[Task requirements]
All that is wanted is the span of lines from the one with "PET-MAD-S 1.6 (machine-learned potential) gives TaNb2CN2" to the last line of the data, copied exactly.

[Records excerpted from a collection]
···

DFT (PBEsol) predicts that RuAsP [Pmn21] has a mean atomic volume of 15.4 Å³ per atom.

DFT (PBEsol) predicts that ScSi2NbTe8 [Cm] has a mean atomic volume of 27.1 Å³ per atom.

PBE+D3(BJ) gives Te2Se [C2] a mean atomic volume of 29.0 Å³ per atom.

PET-MAD-S 1.6 (machine-learned potential) gives TaNb2CN2 [Immm] a mean atomic volume of 11.0 Å³ per atom.

DFT-LDA gives SiC [P63/mmc] a mean atomic volume of 8.1 Å³ per atom. Experiment gives SiC (51-layer polytype, R3m) a volume of 10.34 Å³/atom (diffraction).

PET-OMat-S (machine-learned potential) predicts that MnNiP [Pnma] has a mean atomic volume of 11.3 Å³ per atom.

SevenNet-0 (machine-learned potential) gives 2H delafossite GaCuO2 a mean atomic volume of 11.3 Å³ per atom. In the lab, GaCuO2 (R-3m) shows a volume of 11.32 Å³/atom (diffraction).

PET-MAD-S 1.6 (machine-learned potential) gives WC-type ZrTe a mean atomic volume of 24.4 Å³ per atom. Measurements on ZrTe (P-6m2) find a volume of 23.68 Å³/atom (diffraction).

DFT (PBEsol) gives Cs2InAlBr2Cl4 [I4/mmm] a mean atomic volume of 31.4 Å³ per atom.

MACE-MPA-0 (machine-learned potential) gives Zr2Nb3Si2N3 [Cm] a mean atomic volume of 13.7 Å³ per atom.

DFT (PBEsol) predicts that CaZn2Sb2 [P-3m1] has a mean atomic volume of 24.7 Å³ per atom. Measurements on it find a volume of 25.50 Å³/atom (diffraction).

WC gives GaAlN2 [P3m1] a mean atomic volume of 11.0 Å³ per atom.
Computed values

r2SCAN meta-GGA run on monoclinic CaWN3 (C2/m) finished: average Bader volume of Ca = 13.1 Å³, average Bader volume of W = 11.6 Å³, average Bader volume of N = 15.9 Å³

···

[Answer to the problem]
PET-MAD-S 1.6 (machine-learned potential) gives TaNb2CN2 [Immm] a mean atomic volume of 11.0 Å³ per atom.

DFT-LDA gives SiC [P63/mmc] a mean atomic volume of 8.1 Å³ per atom. Experiment gives SiC (51-layer polytype, R3m) a volume of 10.34 Å³/atom (diffraction).

PET-OMat-S (machine-learned potential) predicts that MnNiP [Pnma] has a mean atomic volume of 11.3 Å³ per atom.

SevenNet-0 (machine-learned potential) gives 2H delafossite GaCuO2 a mean atomic volume of 11.3 Å³ per atom. In the lab, GaCuO2 (R-3m) shows a volume of 11.32 Å³/atom (diffraction).

PET-MAD-S 1.6 (machine-learned potential) gives WC-type ZrTe a mean atomic volume of 24.4 Å³ per atom. Measurements on ZrTe (P-6m2) find a volume of 23.68 Å³/atom (diffraction).

DFT (PBEsol) gives Cs2InAlBr2Cl4 [I4/mmm] a mean atomic volume of 31.4 Å³ per atom.

MACE-MPA-0 (machine-learned potential) gives Zr2Nb3Si2N3 [Cm] a mean atomic volume of 13.7 Å³ per atom.

DFT (PBEsol) predicts that CaZn2Sb2 [P-3m1] has a mean atomic volume of 24.7 Å³ per atom. Measurements on it find a volume of 25.50 Å³/atom (diffraction).

WC gives GaAlN2 [P3m1] a mean atomic volume of 11.0 Å³ per atom.
Computed values

r2SCAN meta-GGA run on monoclinic CaWN3 (C2/m) finished: average Bader volume of Ca = 13.1 Å³, average Bader volume of W = 11.6 Å³, average Bader volume of N = 15.9 Å³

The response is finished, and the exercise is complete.